• PROBLEM TO SOLVE
For the listing below, return the line containing "Within optB86b-vdW, ordered", the line containing "Within GGA-PBE, MoP", and all lines in between, exactly as written and nothing else.

(RECORDS SUPPLIED begins)

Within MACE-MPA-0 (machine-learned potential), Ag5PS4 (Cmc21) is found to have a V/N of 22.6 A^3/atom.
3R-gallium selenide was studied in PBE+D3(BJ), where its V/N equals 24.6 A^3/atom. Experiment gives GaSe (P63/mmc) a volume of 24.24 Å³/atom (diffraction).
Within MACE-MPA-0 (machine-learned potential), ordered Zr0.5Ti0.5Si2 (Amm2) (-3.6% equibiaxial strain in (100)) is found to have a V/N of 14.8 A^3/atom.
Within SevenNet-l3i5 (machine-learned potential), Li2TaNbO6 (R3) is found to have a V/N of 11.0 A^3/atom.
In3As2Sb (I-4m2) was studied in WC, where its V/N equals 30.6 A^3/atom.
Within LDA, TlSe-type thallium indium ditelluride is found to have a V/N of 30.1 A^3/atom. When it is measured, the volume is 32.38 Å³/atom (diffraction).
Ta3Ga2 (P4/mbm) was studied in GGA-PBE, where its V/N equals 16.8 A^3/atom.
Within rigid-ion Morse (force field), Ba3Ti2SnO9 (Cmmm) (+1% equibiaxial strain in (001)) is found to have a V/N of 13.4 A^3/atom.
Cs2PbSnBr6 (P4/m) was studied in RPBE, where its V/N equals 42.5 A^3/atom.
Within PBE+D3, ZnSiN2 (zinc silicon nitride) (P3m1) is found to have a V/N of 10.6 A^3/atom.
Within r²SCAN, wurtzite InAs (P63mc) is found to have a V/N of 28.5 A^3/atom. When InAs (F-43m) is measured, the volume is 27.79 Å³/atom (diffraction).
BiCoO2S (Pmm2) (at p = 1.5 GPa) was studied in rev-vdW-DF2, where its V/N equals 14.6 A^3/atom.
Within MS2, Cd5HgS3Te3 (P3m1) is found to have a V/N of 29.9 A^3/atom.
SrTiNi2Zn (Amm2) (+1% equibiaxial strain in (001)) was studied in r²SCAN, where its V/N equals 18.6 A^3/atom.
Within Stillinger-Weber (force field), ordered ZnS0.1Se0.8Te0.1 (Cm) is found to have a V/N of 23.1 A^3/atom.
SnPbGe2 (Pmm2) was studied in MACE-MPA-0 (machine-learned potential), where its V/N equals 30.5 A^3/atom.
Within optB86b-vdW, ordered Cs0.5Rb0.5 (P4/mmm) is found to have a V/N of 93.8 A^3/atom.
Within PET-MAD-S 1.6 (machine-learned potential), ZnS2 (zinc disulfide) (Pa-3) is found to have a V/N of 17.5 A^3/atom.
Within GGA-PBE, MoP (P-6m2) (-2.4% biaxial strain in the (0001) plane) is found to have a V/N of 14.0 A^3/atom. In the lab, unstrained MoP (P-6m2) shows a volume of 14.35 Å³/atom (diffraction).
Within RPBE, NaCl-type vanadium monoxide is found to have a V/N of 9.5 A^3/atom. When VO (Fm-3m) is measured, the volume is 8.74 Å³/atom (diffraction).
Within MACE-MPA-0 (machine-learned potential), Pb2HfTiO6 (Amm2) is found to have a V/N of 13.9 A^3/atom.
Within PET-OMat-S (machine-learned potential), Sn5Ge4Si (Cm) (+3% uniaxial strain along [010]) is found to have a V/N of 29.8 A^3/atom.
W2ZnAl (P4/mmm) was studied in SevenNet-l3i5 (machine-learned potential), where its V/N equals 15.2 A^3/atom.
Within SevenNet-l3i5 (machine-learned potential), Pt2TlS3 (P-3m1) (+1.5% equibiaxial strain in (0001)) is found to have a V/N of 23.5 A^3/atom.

(RECORDS SUPPLIED ends)
(RECORDS SUPPLIED begins)

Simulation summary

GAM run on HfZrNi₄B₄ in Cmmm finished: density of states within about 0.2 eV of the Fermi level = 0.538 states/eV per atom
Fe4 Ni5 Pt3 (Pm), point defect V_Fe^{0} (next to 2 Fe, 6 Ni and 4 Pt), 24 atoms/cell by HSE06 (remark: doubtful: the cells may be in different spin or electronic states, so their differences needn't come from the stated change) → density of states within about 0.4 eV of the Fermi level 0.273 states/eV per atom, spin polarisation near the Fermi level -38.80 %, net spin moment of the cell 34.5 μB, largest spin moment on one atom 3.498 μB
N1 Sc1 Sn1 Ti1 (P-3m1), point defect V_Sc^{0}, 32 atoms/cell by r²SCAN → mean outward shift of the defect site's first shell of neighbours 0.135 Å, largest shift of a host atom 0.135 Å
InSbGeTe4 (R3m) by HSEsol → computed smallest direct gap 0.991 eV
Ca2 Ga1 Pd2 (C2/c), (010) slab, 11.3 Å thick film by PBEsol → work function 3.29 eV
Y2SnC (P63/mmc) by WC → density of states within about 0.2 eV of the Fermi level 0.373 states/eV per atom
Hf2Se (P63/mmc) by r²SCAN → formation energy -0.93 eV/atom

(RECORDS SUPPLIED ends)

• RESULT OF THE TASK
Within optB86b-vdW, ordered Cs0.5Rb0.5 (P4/mmm) is found to have a V/N of 93.8 A^3/atom.
Within PET-MAD-S 1.6 (machine-learned potential), ZnS2 (zinc disulfide) (Pa-3) is found to have a V/N of 17.5 A^3/atom.
Within GGA-PBE, MoP (P-6m2) (-2.4% biaxial strain in the (0001) plane) is found to have a V/N of 14.0 A^3/atom. In the lab, unstrained MoP (P-6m2) shows a volume of 14.35 Å³/atom (diffraction).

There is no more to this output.